The American Cable Association ("ACA") submits these comments in response to the Notice of Inquiry and Supplemental Notice of Inquiry issued by the Commission on January 16, 2009 and April 8, 2009, respectively. Both the Notice and Supplemental Notice seek data and information for the purpose of evaluating the status of competition in the video marketplace, changes in the marketplace, and other related issues.
The Commission's inquiry into the status of competition in the video marketplace is of major importance to ACA and its members, and ACA appreciates and welcomes, the opportunity to address these issues. ACA provides these comments specifically in response to the Commission's inquiries regarding the retransmission consent process, including "the ability of small cable operators to secure retransmission consent on fair and reasonable terms." Over the years, ACA has filed numerous filings with the Commission emphasizing that small and medium-sized cable companies are unable to obtain carriage rights for broadcast signals at fair market values, and face persubscriber fees that are many times higher than what larger MVPDs pay for the exact same broadcast stations. We refer to these filings throughout these Comments. We ask that the Commission incorporate those filings into the record of this proceeding.

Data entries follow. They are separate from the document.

{"compound": "CuAu-type InCuTe₂", "method": "r²SCAN", "highest zone-centre vibration of the computed cell [cm⁻¹]": 178.2}
{"compound": "cubic YScAl₄", "space_group": "F4̄3m", "method": "HSE", "Poisson's ratio (Hill average)": 0.193, "longitudinal speed of sound in a polycrystal [km/s]": 7.152, "transverse speed of sound in a polycrystal [km/s]": 4.410, "elastic Debye temperature [K]": 541.1}
{"compound": "trigonal BaGaSb", "space_group": "P3m1", "method": "HSE12s", "theoretical band gap [eV]": 0.37}
{"compound": "orthorhombic Fr₃CsPt₂H₄", "space_group": "Amm2", "method": "PET-MAD-S 1.6 (machine-learned potential)", "remark": "doubtful: it relaxed to a cell whose proportions differ from the given one's by over 8%", "volume [Å³/atom]": 28.8}
{"compound": "tetragonal ordered Mg₀.₂Cd₀.₈Se₀.₄Te₀.₆", "space_group": "I4̄m2", "method": "MS-B86bl", "formation energy [eV/atom]": -0.63}
{"compound": "tetragonal NiB", "space_group": "I4₁/amd", "method": "TPSS", "theoretical band gap [eV]": 0.00, "experiment": "NiB (Cmcm): band gap 0 eV (metallic, no gap)"}
{"compound": "tetragonal Ca₄Zn", "space_group": "I4/m", "method": "optB88-vdW", "formation energy [eV/atom]": -0.13}
{"compound": "orthorhombic Mo₂Ru₂CoIrSi₆", "space_group": "Fmm2", "system": "+1.2% [010]/[001] shear strain", "method": "PET-OMAD-S (machine-learned potential)", "remark": "without LO-TO splitting", "highest zone-center phonon [cm-1]": 379}
{"compound": "tetragonal LiBeSb", "space_group": "P4/nmm", "method": "PET-MAD-S 1.6 (machine-learned potential)", "lowest optical phonon at the zone centre (negative if imaginary) [cm⁻¹]": 32.66}
{"compound": "AgAlSiSe4", "space_group": "I-4", "system": "+2% uniaxial strain along [001], other dimensions held", "method": "HSE", "theoretical band gap [eV]": 2.83}
{"compound": "monoclinic Hg₃S₂Se", "space_group": "C2/c", "method": "GGA-PBEsol", "shear modulus (Hill average) [GPa]": 11.68, "Young's modulus (Hill average) [GPa]": 29.51, "Poisson's ratio (Hill average)": 0.263, "longitudinal speed of sound in a polycrystal [km/s]": 2.087, "transverse speed of sound in a polycrystal [km/s]": 1.183}
{"compound": "hexagonal YZrIn", "space_group": "P6₃/mmc", "method": "MS1", "density of states within about 0.2 eV of the Fermi level [states/eV per atom]": 1.417}
{"compound": "rhombohedral ordered PbGe₀.₅Sn₀.₅", "space_group": "R3̄m", "method": "HSE", "bulk modulus [GPa]": 37}
{"compound": "monoclinic Li₃H₃As₂", "space_group": "Pm", "method": "HSE", "theoretical smallest direct gap [eV]": 2.558}
{"compound": "trigonal Ta₂VSiC₄", "space_group": "P3m1", "method": "MACE-MPA-0 (machine-learned potential)", "elastic constant C44 [GPa]": 41.33, "Poisson's ratio (Hill average)": 0.371, "longitudinal speed of sound in a polycrystal [km/s]": 5.703, "transverse speed of sound in a polycrystal [km/s]": 2.579, "elastic Debye temperature [K]": 372.8}
{"compound": "YTiCu", "space_group": "P4/nmm", "system": "on the lattice of YScCu", "method": "r²SCAN", "density of states within about 0.2 eV of the Fermi level [states/eV per atom]": 0.773, "spin polarisation near the Fermi level [%]": 30.31, "largest spin moment on one atom [μB]": 0.379}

Unfortunately, the 2008 retransmission consent round posed far greater challenges than previous rounds for small cable operators to obtain broadcast programming at fair and reasonable prices, terms and conditions. To show the Commission the status of retransmission consent in 2008 and 2009, the ACA commissioned a study by Clarus Research Group ("CRG") of ACA's membership. Over 25% of our members responded, and the results from this survey demonstrate that these operators and their customers continue to suffer harm due to the enormous leverage that broadcasters have in retransmission consent negotiations. Therefore, these comments address the following:
Prices, terms, and conditions for access to broadcast programming have increased substantially.
Small cable operators face substantial discrimination in prices for access to broadcast programming.
Increasing retransmission consent demands results in subscribers of smalland medium-sized operators losing temporary and permanent access to broadcast signals.
Retransmission consent costs raise the cost of cable service, harm competition, and hinder the deployment of advanced services.